## Problem details
Would you restate the entries below word for word, starting at the first line and ending with the one that has "One run is the"?

##### Data under study #####

Computed properties of Mg4ZnCdSe6 (C2)

Mg4ZnCdSe6 was derived from Mg2ZnO3 (C2/c; itself made from MgO by substitution) by replacing 50% of the Zn by Cd in an ordered pattern, then replacing O by Se.

Method
VASP relaxed the cell in HSE06, with PBE PAW potentials (Mg, Zn, Se, Cd), a 520 eV cutoff, Gaussian smearing of 0.02 eV, 25% exact exchange screened at 0.2 1/Å, and energies, forces and stresses corrected to twice the k-points along each axis by r2SCAN's change. A copy was also relaxed with r2SCAN (VASP).

Computing times, on virtual CPUs of a shared Intel Xeon server
Method | k-points | One run
HSE06 (VASP) | 2×2×2 | not given
r2SCAN (VASP) | 5×5×4 | not given
TASK (GPAW) | 5×5×4 | 19 min on 8 CPUs
HSE06+BSE (VASP) | 5×5×4 | not given
One run is the wall time to compute the 12-atom cell from scratch, at fixed geometry with those k-points, plus any analysis of its bands, orbitals and charges, which differs between methods. Semilocal runs correct the energies, forces and stresses of HSE06 (VASP) for a coarse k-mesh, and a single run's time leaves them out. The time of a method with +BSE in its name includes its semilocal bands and screening, but not the run whose gap it borrows.

Optical values are for the mean permittivity over polarisations, from direct transitions, broadened by 0.1 eV or more, and lack excitons, local fields and phonons. They have a k-mesh of their own (8×8×6), which can leave them a few per cent off. For HSE06 they come from its own bands, often on a coarser mesh. The onset of absorption is not the band gap. In tests on known crystals, it was typically 23% too low in PBEsol and 8% too low in r2SCAN, but 9% too high with the hybrid HSE06. The HSE06 k-mesh is coarse, which can put its gap about 0.1 eV off.

Structure
data_Mg4ZnCdSe6
_symmetry_space_group_name_H-M 'C2'
_symmetry_Int_Tables_number 5
_cell_length_a 6.716
_cell_length_b 11.62
_cell_length_c 6.722
_cell_angle_alpha 90
_cell_angle_beta 109.61
_cell_angle_gamma 90
loop_
_atom_site_label
_atom_site_fract_x
_atom_site_fract_y
_atom_site_fract_z
Se1 0.2517 0.4188 0.2426
Se2 0.2474 0.0866 0.244
Se3 0.2417 0.7446 0.2447
Mg1 0 0.084 0.5
Mg2 0 0.7483 0.5
Mg3 0 0.917 0
Mg4 0 0.2521 0
Cd1 0 0.4164 0.5
Zn1 0 0.5823 0

Stability
At 0 K, the machine-learned potential MACE-MPA-0 finds no imaginary vibration at the zone centre.

Properties
Band gap (eV): HSE06 gives 1.42, r2SCAN gives 1.07
Formation energy (eV/atom): HSE06 gives −1.113, r2SCAN gives −1.153
Volume per atom (Å³): HSE06 gives 20.59, r2SCAN gives 20.65
Onset of strong absorption (10 per μm), in eV: HSE06 gives 3.65, r2SCAN gives 3.19

In HSE06 the gap is nearly direct; the valence edge is mainly Se p; the conduction edge is mainly Mg s, Zn s and Cd s. LDA in the program GPAW disagrees on the band gap, giving 0.38 eV. TASK in the program GPAW disagrees on the band gap, giving 2.04 eV.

#####

## Expected answer
Computed properties of Mg4ZnCdSe6 (C2)

Mg4ZnCdSe6 was derived from Mg2ZnO3 (C2/c; itself made from MgO by substitution) by replacing 50% of the Zn by Cd in an ordered pattern, then replacing O by Se.

Method
VASP relaxed the cell in HSE06, with PBE PAW potentials (Mg, Zn, Se, Cd), a 520 eV cutoff, Gaussian smearing of 0.02 eV, 25% exact exchange screened at 0.2 1/Å, and energies, forces and stresses corrected to twice the k-points along each axis by r2SCAN's change. A copy was also relaxed with r2SCAN (VASP).

Computing times, on virtual CPUs of a shared Intel Xeon server
Method | k-points | One run
HSE06 (VASP) | 2×2×2 | not given
r2SCAN (VASP) | 5×5×4 | not given
TASK (GPAW) | 5×5×4 | 19 min on 8 CPUs
HSE06+BSE (VASP) | 5×5×4 | not given
One run is the wall time to compute the 12-atom cell from scratch, at fixed geometry with those k-points, plus any analysis of its bands, orbitals and charges, which differs between methods. Semilocal runs correct the energies, forces and stresses of HSE06 (VASP) for a coarse k-mesh, and a single run's time leaves them out. The time of a method with +BSE in its name includes its semilocal bands and screening, but not the run whose gap it borrows.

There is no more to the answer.